All tables that are produced by SPD Server and SAS inherit the SAS session's default encoding and locale settings. By default, SPD Server code expects new tables to follow the current SAS session's encoding and locale. Table updates that append rows or update existing rows will perform transcoding to ensure that appended and updated table rows match the existing table encoding.
Wire transfer is in the character set encoding of the SAS session for transfers to and from the SPD Server host, unless SPD Server transcoding has been disabled. SPD Server transcoding is enabled or disabled by inserting a [NO]NLSTRANSCODE statement in the SPD Server spdsserv.parm parameter file.

SPD Server NLS Limitations

Affected Data

SPD Server hosts are restricted in the way they handle NLS character strings. SPD Server hosts are restricted to data that is contained in character columns in data sets and some metadata structures. The NLS support for SPD Server is functional for only table labels and variable labels.
Column names, index names, table names, and catalog names are not supported in the SPD Server NLS support. Column names, index names, table names, and catalog names are still dependent on ASCII support. SPD Server SQL is subject to the NLS same restrictions.

Pass-Through SQL

SPD Server Pass-Through SQL does not support any NLS functions. Pass-through SQL operates in the encoding and locale of the SAS session that initiates the CONNECT to SASSPDS.
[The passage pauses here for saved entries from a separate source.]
Ni4Ag3Sn11 (Amm2) by DFT (PBE) => average volume per atom 20.7 A^3/atom
CuBiTe2 (R3m) by PET-OMat-S (machine-learned potential) => average volume per atom 33.4 A^3/atom
Al4As3Sb (Pmm2), -1.6% biaxial strain in the (100) plane by DFT (PBEsol) => E(ε) − E(0) 5.387 meV per atom, average in-plane normal stress (+ tensile, − compressive) -2.218 GPa
beta-cuprous chloride by PET-OMAD-S+D3(BJ) (machine-learned potential) => frequency of the lowest Γ-point optical mode (negative values denote imaginary frequencies) 19.40 cm-1
O8PbRu3 (Cmmm), -1% biaxial strain in the (001) plane by DFT (PBE) => cell parameter a 6.490 Å, unit-cell edge length b 6.601 Å, lattice parameter c 6.451 Å, D_calc 7.671 g/cc, avg. NN distance rNN 1.976 Å, distance from ruthenium to the closest atom in its first coordination shell 1.924 Å
iron(III) antimonate (F222), +0.8% biaxial strain in the (100) plane by PBE+U => total magnetic moment per atom 0.00 μB/atom
B1 lead(II) selenide, at 1 GPa by LDA (VWN) => calculated band-gap energy 0.22 eV; vs lab value: PbSe (Fm-3m) at ambient pressure: band gap 0.27 eV (approximate)
CdMgSeTe (Pmm2), on the lattice of MgZnSeTe by HSE06 hybrid DFT => calculated band-gap energy 2.37 eV
Ge2Sn (C2/m), +3% biaxial strain in the (001) plane by MACE-MPA-0 (machine-learned potential) => E(ε) − E(0) 10.97 meV per atom, average in-plane normal stress (+ tensile, − compressive) 2.088 GPa
BaSrRu2O6 (Amm2), +2% uniaxial strain along [100] by DFT (PBE) => longest Sr–neighbour distance in the first coordination sphere 2.650 Å, ⟨ε⊥⟩ -0.649 %
ordered Sn0.5Ge0.25Si0.25 (Pmm2), +1.5% biaxial strain in the (100) plane by r2SCAN meta-GGA => D(E) averaged from about 0.2 eV below to about 0.2 eV above EF 0.044 states/eV per atom, E(ε) − E(0) 4.724 meV per atom, average in-plane normal stress (+ tensile, − compressive) 1.849 GPa
Cd3S2SnTe2 (P4/mmm) by PET-OMat-S (machine-learned potential) (remark: without LO-TO splitting) => ω_max(Γ) 179 cm-1
GaGe2Se5Y (P3m1), on the lattice of ScGe2GaSe5 by rVV10 => avg. NN distance rNN 2.726 Å, average nearest-neighbor distance at the 6-coordinate Y site 2.849 Å
Al3C5Nb3 (P63/mmc) by PET-MAD-S 1.6 (machine-learned potential) => frequency of the lowest Γ-point optical mode (negative values denote imaginary frequencies) 47.55 cm-1
ordered AlSe0.75S0.25 (P3m1) by DFT-LDA => electron band mass 0.48 m_e
Si5C3 (Pm), +2% uniaxial strain along [100], other dimensions held by rSCAN => D(E) averaged from about 0.2 eV below to about 0.2 eV above EF 0.127 states/eV per atom
aluminium arsenate (P3121), +4.5% biaxial strain in the (0001) plane by DFT (PBEsol) => average volume per atom 14.9 A^3/atom; vs lab value: unstrained AlAsO4 (P3121): volume 13.66 Å³/atom (diffraction)
GaInN3Sc (P3m1), +2.25% uniaxial strain along [1-100] by revPBE => calculated band-gap energy 0.87 eV
AgErNi4 (F-43m), -1% biaxial strain in the (001) plane by PET-OMat-S (machine-learned potential) => E(ε) − E(0) 1.943 meV per atom, average in-plane normal stress (+ tensile, − compressive) -2.274 GPa
ZrSnS2Se2, sheet by DFT (PBE) => vacuum work function 5.97 eV
carbon dioxide (Fd-3m) by WC => calculated Eg (direct) 4.033 eV
Ba2SnO4 (I4/mmm) by DFT (PBE) => bulk modulus 95 GPa
Ge2NaZn2 (I4/mmm), -2% uniaxial strain along [001] by MACE-MPA-0 (machine-learned potential) => frequency of the lowest Γ-point optical mode (negative values denote imaginary frequencies) -25.04 cm-1
O8Si3Zr (Fmm2), +3% biaxial strain in the (100) plane by DFT (PBEsol) => E(ε) − E(0) 14.84 meV per atom, average in-plane normal stress (+ tensile, − compressive) 4.057 GPa
CdZnSn2O6 (R3) by MACE-MPA-0+D3(BJ) (machine-learned potential) => bulk modulus 143 GPa
GeSb2Se2Te2, 2D sheet, +1.2% biaxial strain in its plane by DFT-LDA => electron band mass 0.10 m_e
body-centered cubic vanadium by LAK => D(E) averaged from about 0.2 eV below to about 0.2 eV above EF 1.635 states/eV per atom, avg. Fermi velocity vF 4.090 10⁵ m/s, ħω_p (directional average) 7.883 eV, orientation-averaged ρλ product 3.710 10⁻¹⁶ Ω m²; vs lab value: plasma energy 4.92 eV (from infrared Drude fit, optical)
AgNaTe (Pnma), at 8 GPa by HSE06@PBE => calculated band-gap energy 1.48 eV
Co4MgNiO8 (F-43m) by SCAN => D(E) averaged from about 0.4 eV below to about 0.4 eV above EF 0.273 states/eV per atom, near-EF spin polarization -99.97 %, maximum local spin moment 1.569 Bohr magnetons
AgLiS (Cmcm) by DFT-LDA => D_calc 4.763 g/cc, avg. NN distance rNN 2.373 Å, cell parameter a 4.521 Å, unit-cell edge length b 6.422 Å, lattice parameter c 7.055 Å, average nearest-neighbor distance at the 3-coordinate Li site 2.402 Å
BaTe3Zr (P63/mmc) by DFT (PBE) => enthalpy of formation -1.17 eV atom⁻¹
BiClMnS2 (C2/m), +3% biaxial strain in the (001) plane, other dimensions held by BLYP+U => total magnetic moment per atom 1.00 μB/atom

Case Folding and Sort Sequences

SPD Server NLS code supports very limited English Latin1 and Polish Latin2 case folding for SBCS encodings. UTF8 case folding is limited to the ASCII range of UTF8 encoding. NLS Sort sequences for SPD Server 4.5 are restricted to lexical sorts for all combinations. Linguistic sorting is a subject for future SPD Server releases.

Indexes and Ordering

Indexes in SPD Server are created in the table's encoding, and only support lexical ordering. If the client's encoding and locale settings match the SPD Server host table's encoding and locale settings, index use is unrestricted. Otherwise, index usage is restricted to certain predicates in WHERE clauses that can be safely interpreted according to the table's encoding and locale settings. When the client and host table encoding and locale settings differ, the EVAL2 strategy is used to filter predicates that require use of order.

Date and Time Representations

SPD Server server-side functions and formats that produce or accept textual date, time, and date/time representations are not locale-sensitive.

Suppressing Transcoding

You can suppress transcoding in the SPD Server environment by entering the following into the spdsserv.parm options:
NONLSTRANSCODE;
If you add the NONLSTRANSCODE option to your spdsserv.parm file, character transcoding between the SPD Server host and connected clients is disabled. Disabling character transcoding restricts the types of operations that the SPD Server host performs to operations it can safely perform, where host and client tables share the same encoding. Disabling SPD Server host transcoding assumes that the client will perform any needed transcoding on the data streams that it sends and receives to match the encoding of referenced tables. The SPD Server host setting for NONLSTRANSCODE does not perform any actions to deny client access to a host table that has mismatched encoding.

LIBNAME Option Restrictions:

The following options are not implemented in the SPD Server NLS functions:
The LIBNAME option
OUTENCODING=<client-server encoding> 
is not supported and will produce a WARNING message if submitted to sasspds.
In addition, the related data set option
ENCODING=<client-server encoding>
is supported by the SAS LIBNAME engine for OUTPUT data sets only. Character data is assumed to be in the encoding of the session that initiates the CONNECT to SASSPDS and is normally stored using that encoding. ENCODING= will cause SPD Server to transcode from the SAS session encoding to the specified encoding for storing data. If you specify ENCODING= for a data set that is not an OUTPUT data set, and if the encoding value that you specify does not match the data set's encoding, when you open the data set, SPD Server produces a warning:
ENCODING= specified on table open fails to match table
encoding. Option ignored.
The LIBNAME option
TRUNCWARN=YES 
Suppresses hard failure on NLS transcoding overflow and character mapping errors. When using the TRUNCWARN=YES LIBNAME option, data integrity can be compromised because significant characters can be lost in this configuration. The default setting is NO, which causes hard Read and Write stops when transcode overflow or mapping errors are encountered. When TRUNCWARN=YES, and an overflow or character mapping error occurs, a warning is posted to the SAS log at data set close time if overflow occurs, but the data overflow is lost.